Recent research in image and video recognition indicates that many visual
processes can be thought of as being generated by a time-varying generative
model. A nearby descriptive model for visual processes is thus a statistical
distribution that varies over time. Specifically, modeling visual processes as
streams of histograms generated by a kernelized linear dynamic system turns out
to be efficient. We refer to such a model as a System of Bags. In this work, we
investigate Systems of Bags with special emphasis on dynamic scenes and dynamic
textures. Parameters of linear dynamic systems suffer from ambiguities. In
order to cope with these ambiguities in the kernelized setting, we develop a
kernelized version of the alignment distance. For its computation, we use a
Jacobi-type method and prove its convergence to a set of critical points. We
employ it as a dissimilarity measure on Systems of Bags. As such, it
outperforms other known dissimilarity measures for kernelized linear dynamic
systems, in particular the Martin Distance and the Maximum Singular Value
Distance, in every tested classification setting. A considerable margin can be
observed in settings, where classification is performed with respect to an
abstract mean of video sets. For this scenario, the presented approach can
outperform state-of-the-art techniques, such as Dynamic Fractal Spectrum or
Orthogonal Tensor Dictionary Learning

STUDY QUESTIONS
A) Does each statement agree with the text on Systems of Bags? Answer yes or no and quote the deciding words.
(i) Modeling visual processes as streams of histograms generated by a kernelized linear dynamic system proves inefficient.
(ii) The kernelized alignment distance is used as a dissimilarity measure.
(iii) The kernelized alignment distance beats the Martin Distance in only some of the classification settings tested.
B) Using the text on Systems of Bags, explain in one or two sentences why a kernelized version of the alignment distance was developed.
C) Give short answers to these questions from the text on Systems of Bags.
(i) Which two things receive special emphasis in the investigation?
(ii) What type of method is used to compute the kernelized alignment distance?
(iii) Which two state-of-the-art techniques are named as ones the approach can outperform when classification is performed with respect to an abstract mean of video sets?

GIVEN INFORMATION

0.6237, 0.0461], ["As", 0.6223, 0.3728, 0.045], ["As", 0.8805, 0.1284, 0.0373], ["As", 0.6345, 0.872, 0.046], ["As", 0.8946, 0.6408, 0.0415], ["Al", 0.9758, 0.2854, 0.9925], ["Ga", 0.2752, 0.9863, 0.0071], ["Al", 0.0003, 0.7805, 0.9897], ["Ga", 0.281, 0.4628, 0.0051], ["Al", 0.4863, 0.2646, 0.9998], ["Ga", 0.7819, 0.963, 0.0024], ["Al", 0.494, 0.7561, 0.0088], ["Ga", 0.7814, 0.481, 0.0167], ["O", 0.0605, 0.0824, 0.7394], ["Ti", 0.5937, 0.3179, 0.7024], ["O", 0.3222, 0.315, 0.8772], ["O", 0.8263, 0.9534, 0.7304], ["B", 0.4227, 0.2311, 0.7729], ["B", 0.3904, 0.8125, 0.7395], ["Ti", 0.9503, 0.5006, 0.7372], ["O", 0.3129, 0.5181, 0.7353], ["B", 0.2299, 0.4052, 0.6364], ["O", 0.686, 0.7297, 0.5446], ["O", 0.2359, 0.9081, 0.6233], ["O", 0.0883, 0.3936, 0.7383], ["O", 0.6584, 0.0892, 0.8767], ["O", 0.1882, 0.5789, 0.8792], ["O", 0.7399, 0.2745, 0.6824], ["O", 0.0432, 0.8311, 0.749], ["O", 0.3985, 0.5033, 0.8351], ["O", 0.6804, 0.4625, 0.8264], ["O", 0.213, 0.4459, 0.8019], ["Ti", 0.1298, 0.763, 0.7114], ["O", 0.8844, 0.8683, 0.978], ["O", 0.1162, 0.6872, 0.5259], ["Ti", 0.1067, 0.2082, 0.6955], ["B", 0.6699, 0.1392, 0.9548], ["O", 0.2576, 0.3496, 0.6019], ["O", 0.8703, 0.4335, 0.6975], ["B", 0.8301, 0.3276, 0.5874], ["O", 0.9221, 0.9061, 0.4609], ["O", 0.8895, 0.2516, 0.6117], ["B", 0.5542, 0.6579, 0.7539], ["O", 0.6229, 0.0666, 0.6358], ["O", 0.5645, 0.4403, 0.6705], ["Ti", 0.9814, 0.2674, 0.8942], ["O", 0.2775, 0.8121, 0.5456], ["O", 0.0955, 0.7377, 0.9516], ["O", 0.5569, 0.6454, 0.9786], ["O", 0.6808, 0.8838, 0.6055], ["O", 0.696, 0.6508, 0.6371], ["O", 0.7282, 0.7471, 0.4793], ["Ti", 0.5242, 0.6686, 0.9274], ["O", 0.0151, 0.9822, 0.5185], ["Ti", 0.3922, 0.9228, 0.6164], ["O", 0.2425, 0.7432, 0.4725], ["Ti", 0.6426, 0.505, 0.625], ["O", 0.2957, 0.0057, 0.9521], ["O", 0.2156, 0.5249, 0.9591], ["O", 0.0912, 0.1, 0.4492], ["O", 0.752, 0.4065, 0.6028], ["O", 0.6394, 0.2936, 0.8887], ["O", 0.918, 0.4006, 0.7854], ["O", 0.2294, 0.1964, 0.7311], ["Ti", 0.6279, 0.935, 0.9068], ["O", 0.8419, 0.3484, 0.895], ["O", 0.3804, 0.8804, 0.4414], ["B", 0.3924, 0.2586, 0.8511], ["O", 0.5651, 0.1735, 0.9677], ["O", 0.7568, 0.2161, 0.942], ["O", 0.175, 0.3426, 0.6677], ["B", 0.5259, 0.0909, 0.6597], ["O", 0.4211, 0.8742, 0.9837], ["O", 0.559, 0.5709, 0.5858], ["O", 0.2432, 0.0305, 0.7751], ["O", 0.7162, 0.8969, 0.8526], ["O", 0.6974, 0.0174, 0.9529], ["O", 0.785, 0.7652, 0.8015], ["Ti", 0.3922, 0.3605, 0.4979], ["B", 0.1514, 0.824, 0.6243], ["O", 0.3838, 0.3848, 0.4405], ["O", 0.6047, 0.1211, 0.4429], ["B", 0.3963, 0.9431, 0.9492], ["O", 0.9205, 0.1258, 0.8765], ["O", 0.4547, 0.3238, 0.7484], ["O", 0.3603, 0.2495, 0.5493], ["B", 0.9263, 0.9136, 0.5015], ["B", 0.7964, 0.9599, 0.6905], ["O", 0.6091, 0.7181, 0.8363], ["O", 0.874, 0.6273, 0.7576], ["O", 0.9692, 0.0313, 0.5871], ["Ti", 0.0795, 0.3464, 0.798], ["O", 0.605, 0.6128, 0.4422], ["Ti", 0.7592, 0.3501, 0.7976], ["B", 0.7455, 0.2901, 0.9095], ["Ti", 0.6152, 0.733, 0.5986], ["O", 0.2989, 0.4368, 0.5361], ["O", 0.9197, 0.4151, 0.4649], ["O", 0.8465, 0.8603, 0.5269], ["O", 0.0784, 0.1609, 0.5432], ["O", 0.5164, 0.1932, 0.6806], ["O", 0.0311, 0.2506, 0.9438], ["O", 0.4739, 0.9533, 0.9171], ["B", 0.7752, 0.6865, 0.7701], ["O", 0.3681, 0.7041, 0.9244], ["O", 0.2522, 0.2564, 0.4783], ["Ti", 0.3696, 0.8419, 0.4992], ["B", 0.1495, 0.6745, 0.4864], ["O", 0.8526, 0.3221, 0.5465], ["O", 0.5594, 0.546, 0.8939], ["O", 0.2775, 0.0288, 0.5103], ["Ti", 0.1946, 0.485, 0.7025], ["Ti", 0.9505, 0.1175, 0.6335], ["O", 0.6946, 0.9135, 0.6768], ["O", 0.0808, 0.6011, 0.7127], ["B", 0.5912, 0.1901, 0.8758], ["O", 0.4821, 0.7356, 0.7359], ["O", 0.5128, 0.2245, 0.4987], ["Ti", 0.3825, 0.4552, 0.7797], ["O", 0.2841, 0.7856, 0.7218], ["B", 0.703, 0.7942, 0.8306], ["O", 0.4813, 0.1835, 0.8601], ["B", 0.7584, 0.785, 0.5172], ["Ti", 0.1599, 0.1324, 0.4958], ["Ti", 0.2125, 0.6502, 0.9301], ["O", 0.4891, 0.9857, 0.4932], ["O", 0.0944, 0.6034, 0.4602], ["O", 0.2496, 0.5172, 0.6497], ["O", 0.673, 0.6661, 0.75], ["O", 0.0809, 0.3552, 0.8564], ["Ti", 0.5631, 0.5609, 0.8403], ["O", 0.4394, 0.0175, 0.5736], ["Ti", 0.605, 0.6242, 0.4999], ["B", 0.8496, 0.3136, 0.6887], ["O", 0.4781, 0.7332, 0.506], ["B", 0.1717, 0.1255, 0.7611], ["O", 0.3907, 0.3679, 0.9842], ["O", 0.7072, 0.2697, 0.473], ["O", 0.4675, 0.7852, 0.6148], ["O", 0.4122, 0.9139, 0.76], ["B", 0.1751, 0.7547, 0.5542], ["O", 0.87, 0.0139, 0.6636], ["O", 0.1229, 0.2009, 0.7939], ["O", 0.3778, 0.2798, 0.8089], ["B", 0.6684, 0.9536, 0.6377], ["O", 0.1216, 0.7579, 0.5915], ["O", 0.8764, 0.3959, 0.9863], ["O", 0.4363, 0.0094, 0.6604], ["O", 0.7245, 0.5148, 0.5112], ["B", 0.3597, 0.0205, 0.7669], ["O", 0.51, 0.5638, 0.7761], ["O", 0.6377, 0.7854, 0.9191], ["B", 0.0175, 0.0593, 0.5516], ["Ti", 0.811, 0.0654, 0.8431], ["O", 0.096, 0.8042, 0.6609], ["O", 0.6822, 0.3467, 0.7529], ["Ti", 0.8045, 0.3869, 0.5], ["O", 0.7695, 0.1964, 0.815], ["O", 0.4366, 0.1157, 0.7662], ["B", 0.302, 0.348, 0.564], ["Ti", 0.9606, 0.9664, 0.7585], ["O", 0.9443, 0.2393, 0.6887], ["O", 0.9128, 0.992, 0.809], ["Ti", 0.4165, 0.0939, 0.5285], ["B", 0.6049, 0.2027, 0.4735], ["O", 0.1042, 0.1171, 0.6521], ["Ti", 0.241, 0.4483, 0.858], ["O", 0.4981, 0.4864, 0.4899]]}, "definitions": "The barrier for holes is the channel's valence edge less the insulator's, and that for electrons is the insulator's conduction edge less the channel's. By our own rule, the glass's valence edge passes over one filled level for every 20 anions, which in oxides usually puts it 0.2 to 0.7 eV under the highest, and with nitrogen can put it further. Its conduction edge passes over up to as many empty levels that are spread over fewer than ten atoms.", "run_times": ["r²SCAN and HSE06 on the channel's crystal in our DFT code (8 atoms): 41 s on 16 vCPUs (AMD EPYC).", "melt, quench and vibrations of the glass with PET-MAD, 6 runs (110 atoms): 1,914 to 2,860 s each on 4 vCPUs (AMD EPYC).", "r²SCAN relaxation of the glass in our DFT code, 6 runs (110 atoms): 242 to 987 s each on 16 vCPUs (AMD EPYC, Intel Xeon).", "levels of the glass in our DFT code, once with HSE06 and twice with dielectric-dependent PBE0, 6 runs (110 atoms): 272 to 730 s each on 16 vCPUs (AMD EPYC, Intel Xeon).", "melt and quench of the insulator on the channel with PET-MAD, 10 runs (243 atoms): 1,064 to 1,293 s each on 16 vCPUs (AMD EPYC).", "r²SCAN relaxation of the stack in our DFT code, 10 runs (243 atoms): 284 to 983 s each on 16 vCPUs (Intel Xeon)."]}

RESULTS OF THE EXERCISE
A)
(i) No: "turns out to be efficient".
(ii) Yes: "We employ it as a dissimilarity measure on Systems of Bags".
(iii) No: "in every tested classification setting".

B) The parameters of linear dynamic systems suffer from ambiguities, and this version of the alignment distance was developed to cope with them in the kernelized setting.

C)
(i) Dynamic scenes and dynamic textures.
(ii) A Jacobi-type method.
(iii) Dynamic Fractal Spectrum and Orthogonal Tensor Dictionary Learning.